Every line below that contains "Bohr" is to be copied.

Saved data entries
====

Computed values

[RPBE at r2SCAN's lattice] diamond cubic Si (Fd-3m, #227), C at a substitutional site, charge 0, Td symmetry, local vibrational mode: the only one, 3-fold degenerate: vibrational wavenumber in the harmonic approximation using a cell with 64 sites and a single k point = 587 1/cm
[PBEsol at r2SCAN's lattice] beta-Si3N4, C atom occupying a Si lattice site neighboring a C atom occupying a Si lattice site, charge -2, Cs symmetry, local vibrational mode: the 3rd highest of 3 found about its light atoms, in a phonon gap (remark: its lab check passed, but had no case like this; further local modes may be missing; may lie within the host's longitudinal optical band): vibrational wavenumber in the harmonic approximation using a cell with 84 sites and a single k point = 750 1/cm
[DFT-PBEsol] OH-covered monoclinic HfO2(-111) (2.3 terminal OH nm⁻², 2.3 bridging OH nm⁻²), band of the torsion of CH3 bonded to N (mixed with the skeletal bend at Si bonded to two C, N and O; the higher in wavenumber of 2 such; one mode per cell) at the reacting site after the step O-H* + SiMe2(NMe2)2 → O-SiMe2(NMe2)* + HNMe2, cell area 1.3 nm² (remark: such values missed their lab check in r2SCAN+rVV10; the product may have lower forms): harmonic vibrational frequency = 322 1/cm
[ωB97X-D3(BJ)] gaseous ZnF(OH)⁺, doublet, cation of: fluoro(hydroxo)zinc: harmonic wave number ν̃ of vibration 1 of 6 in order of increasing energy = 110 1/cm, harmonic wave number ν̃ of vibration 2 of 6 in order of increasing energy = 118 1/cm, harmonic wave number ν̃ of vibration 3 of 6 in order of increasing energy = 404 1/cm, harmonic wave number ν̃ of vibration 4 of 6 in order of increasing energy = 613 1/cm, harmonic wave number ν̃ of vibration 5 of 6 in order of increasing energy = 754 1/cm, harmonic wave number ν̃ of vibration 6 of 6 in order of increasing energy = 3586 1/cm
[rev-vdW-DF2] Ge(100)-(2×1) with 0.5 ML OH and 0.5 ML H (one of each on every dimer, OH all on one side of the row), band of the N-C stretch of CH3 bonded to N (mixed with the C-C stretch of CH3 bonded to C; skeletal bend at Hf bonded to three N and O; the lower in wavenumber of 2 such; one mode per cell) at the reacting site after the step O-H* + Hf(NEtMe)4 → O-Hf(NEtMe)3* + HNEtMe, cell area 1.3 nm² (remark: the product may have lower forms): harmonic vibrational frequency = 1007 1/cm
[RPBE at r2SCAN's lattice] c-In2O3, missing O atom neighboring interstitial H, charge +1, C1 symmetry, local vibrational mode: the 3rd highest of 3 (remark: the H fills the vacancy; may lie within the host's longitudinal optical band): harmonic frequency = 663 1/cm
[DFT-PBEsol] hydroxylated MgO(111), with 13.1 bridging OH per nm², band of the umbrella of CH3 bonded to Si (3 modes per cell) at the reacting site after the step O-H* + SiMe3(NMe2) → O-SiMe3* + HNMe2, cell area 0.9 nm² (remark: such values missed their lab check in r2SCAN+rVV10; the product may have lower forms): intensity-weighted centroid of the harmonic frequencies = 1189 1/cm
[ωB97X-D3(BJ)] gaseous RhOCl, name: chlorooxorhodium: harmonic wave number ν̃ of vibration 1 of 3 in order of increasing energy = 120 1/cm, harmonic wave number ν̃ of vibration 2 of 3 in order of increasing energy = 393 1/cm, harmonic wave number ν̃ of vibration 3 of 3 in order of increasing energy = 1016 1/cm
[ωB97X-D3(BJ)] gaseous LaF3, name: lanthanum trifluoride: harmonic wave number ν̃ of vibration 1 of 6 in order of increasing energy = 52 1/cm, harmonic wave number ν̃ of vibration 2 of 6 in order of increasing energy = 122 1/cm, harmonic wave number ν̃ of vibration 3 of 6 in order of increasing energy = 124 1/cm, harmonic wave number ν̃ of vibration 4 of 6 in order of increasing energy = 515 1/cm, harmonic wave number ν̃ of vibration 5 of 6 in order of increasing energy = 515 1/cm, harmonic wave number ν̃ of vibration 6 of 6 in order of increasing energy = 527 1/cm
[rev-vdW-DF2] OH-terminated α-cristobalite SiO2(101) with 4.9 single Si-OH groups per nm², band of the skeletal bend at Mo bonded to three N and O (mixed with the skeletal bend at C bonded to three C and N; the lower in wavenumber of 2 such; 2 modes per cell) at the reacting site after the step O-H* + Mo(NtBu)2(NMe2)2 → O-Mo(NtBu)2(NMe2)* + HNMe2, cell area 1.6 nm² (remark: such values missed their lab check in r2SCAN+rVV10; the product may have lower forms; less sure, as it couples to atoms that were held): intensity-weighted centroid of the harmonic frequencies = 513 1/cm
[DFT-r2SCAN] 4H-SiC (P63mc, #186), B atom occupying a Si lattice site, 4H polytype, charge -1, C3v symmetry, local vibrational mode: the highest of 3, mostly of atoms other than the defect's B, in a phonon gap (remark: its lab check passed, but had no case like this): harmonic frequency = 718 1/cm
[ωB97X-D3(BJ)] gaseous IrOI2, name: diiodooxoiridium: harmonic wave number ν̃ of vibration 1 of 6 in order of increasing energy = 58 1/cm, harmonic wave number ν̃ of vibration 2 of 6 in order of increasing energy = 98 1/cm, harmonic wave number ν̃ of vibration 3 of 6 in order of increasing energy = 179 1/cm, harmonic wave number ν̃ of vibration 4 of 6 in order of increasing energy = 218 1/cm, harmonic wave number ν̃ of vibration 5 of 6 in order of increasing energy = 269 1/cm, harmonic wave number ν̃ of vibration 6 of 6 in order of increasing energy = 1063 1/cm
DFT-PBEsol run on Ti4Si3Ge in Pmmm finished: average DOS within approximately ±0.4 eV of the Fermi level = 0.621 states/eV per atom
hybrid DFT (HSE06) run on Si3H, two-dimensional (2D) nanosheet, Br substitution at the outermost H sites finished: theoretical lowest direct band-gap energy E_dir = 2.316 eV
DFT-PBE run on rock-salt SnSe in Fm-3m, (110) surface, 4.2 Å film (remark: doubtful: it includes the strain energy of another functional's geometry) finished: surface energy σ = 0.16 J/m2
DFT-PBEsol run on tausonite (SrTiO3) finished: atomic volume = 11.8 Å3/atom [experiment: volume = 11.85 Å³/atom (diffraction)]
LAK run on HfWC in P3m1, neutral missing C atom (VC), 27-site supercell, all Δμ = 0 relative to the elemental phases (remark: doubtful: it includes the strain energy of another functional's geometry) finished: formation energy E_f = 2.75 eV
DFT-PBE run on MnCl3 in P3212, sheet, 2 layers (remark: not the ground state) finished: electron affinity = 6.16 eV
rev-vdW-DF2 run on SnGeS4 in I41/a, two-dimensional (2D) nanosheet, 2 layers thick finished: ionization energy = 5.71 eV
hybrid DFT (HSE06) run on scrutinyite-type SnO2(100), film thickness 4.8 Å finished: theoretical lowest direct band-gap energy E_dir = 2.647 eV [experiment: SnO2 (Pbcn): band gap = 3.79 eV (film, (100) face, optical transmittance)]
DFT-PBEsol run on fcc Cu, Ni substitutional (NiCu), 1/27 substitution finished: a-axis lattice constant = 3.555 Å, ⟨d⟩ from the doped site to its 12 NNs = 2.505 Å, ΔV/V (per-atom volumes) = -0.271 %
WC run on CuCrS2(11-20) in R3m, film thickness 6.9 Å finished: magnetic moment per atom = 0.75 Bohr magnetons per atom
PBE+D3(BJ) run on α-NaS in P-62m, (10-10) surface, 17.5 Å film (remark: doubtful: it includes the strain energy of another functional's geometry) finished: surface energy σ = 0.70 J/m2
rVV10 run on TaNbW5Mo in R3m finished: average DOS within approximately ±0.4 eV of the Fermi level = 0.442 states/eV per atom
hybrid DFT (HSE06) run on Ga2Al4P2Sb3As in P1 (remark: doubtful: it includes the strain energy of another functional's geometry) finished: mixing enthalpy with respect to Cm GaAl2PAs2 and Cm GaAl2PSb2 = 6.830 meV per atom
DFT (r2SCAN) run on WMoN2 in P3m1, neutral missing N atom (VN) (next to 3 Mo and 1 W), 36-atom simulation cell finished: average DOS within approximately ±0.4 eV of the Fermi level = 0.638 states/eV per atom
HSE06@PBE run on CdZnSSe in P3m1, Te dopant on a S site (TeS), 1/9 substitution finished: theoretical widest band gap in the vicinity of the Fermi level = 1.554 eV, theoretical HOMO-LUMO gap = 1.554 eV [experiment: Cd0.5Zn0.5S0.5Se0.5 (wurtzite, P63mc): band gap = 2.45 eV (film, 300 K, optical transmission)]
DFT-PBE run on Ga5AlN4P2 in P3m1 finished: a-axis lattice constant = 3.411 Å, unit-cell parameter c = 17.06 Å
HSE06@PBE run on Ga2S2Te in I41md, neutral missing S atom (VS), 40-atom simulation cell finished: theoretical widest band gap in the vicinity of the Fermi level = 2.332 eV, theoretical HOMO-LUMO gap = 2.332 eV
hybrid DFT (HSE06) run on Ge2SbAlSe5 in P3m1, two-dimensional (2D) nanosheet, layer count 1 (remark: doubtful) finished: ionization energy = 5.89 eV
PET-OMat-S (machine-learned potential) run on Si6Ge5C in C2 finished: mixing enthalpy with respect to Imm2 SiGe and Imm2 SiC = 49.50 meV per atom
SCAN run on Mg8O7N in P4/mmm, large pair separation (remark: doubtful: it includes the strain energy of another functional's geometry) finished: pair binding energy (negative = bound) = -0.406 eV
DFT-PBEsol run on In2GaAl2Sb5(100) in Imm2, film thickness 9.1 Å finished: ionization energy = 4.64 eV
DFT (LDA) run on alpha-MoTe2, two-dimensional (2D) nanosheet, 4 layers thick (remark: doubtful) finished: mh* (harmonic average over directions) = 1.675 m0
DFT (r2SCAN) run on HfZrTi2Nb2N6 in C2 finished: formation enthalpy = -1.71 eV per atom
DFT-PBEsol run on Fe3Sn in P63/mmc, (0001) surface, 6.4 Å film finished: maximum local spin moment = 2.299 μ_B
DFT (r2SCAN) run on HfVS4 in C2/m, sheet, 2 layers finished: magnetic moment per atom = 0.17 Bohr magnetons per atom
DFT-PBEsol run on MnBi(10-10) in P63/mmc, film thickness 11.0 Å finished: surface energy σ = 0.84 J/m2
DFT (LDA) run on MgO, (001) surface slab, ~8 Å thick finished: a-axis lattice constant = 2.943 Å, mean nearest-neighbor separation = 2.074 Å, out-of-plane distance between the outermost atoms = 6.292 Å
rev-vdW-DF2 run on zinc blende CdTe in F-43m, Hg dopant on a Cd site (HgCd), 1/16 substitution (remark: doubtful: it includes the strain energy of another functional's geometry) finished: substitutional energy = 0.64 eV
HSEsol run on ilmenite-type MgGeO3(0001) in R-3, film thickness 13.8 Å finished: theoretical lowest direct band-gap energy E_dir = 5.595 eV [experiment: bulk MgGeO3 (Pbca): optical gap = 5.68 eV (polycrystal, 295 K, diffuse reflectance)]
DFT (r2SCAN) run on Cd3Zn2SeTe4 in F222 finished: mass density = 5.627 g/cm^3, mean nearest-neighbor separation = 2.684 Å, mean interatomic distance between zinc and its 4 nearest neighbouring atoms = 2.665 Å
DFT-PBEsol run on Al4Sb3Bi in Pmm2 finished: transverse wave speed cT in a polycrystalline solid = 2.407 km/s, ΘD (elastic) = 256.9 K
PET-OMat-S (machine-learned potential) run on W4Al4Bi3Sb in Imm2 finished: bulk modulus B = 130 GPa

====

ANSWER TO THE EXERCISE
WC run on CuCrS2(11-20) in R3m, film thickness 6.9 Å finished: magnetic moment per atom = 0.75 Bohr magnetons per atom
DFT (r2SCAN) run on HfVS4 in C2/m, sheet, 2 layers finished: magnetic moment per atom = 0.17 Bohr magnetons per atom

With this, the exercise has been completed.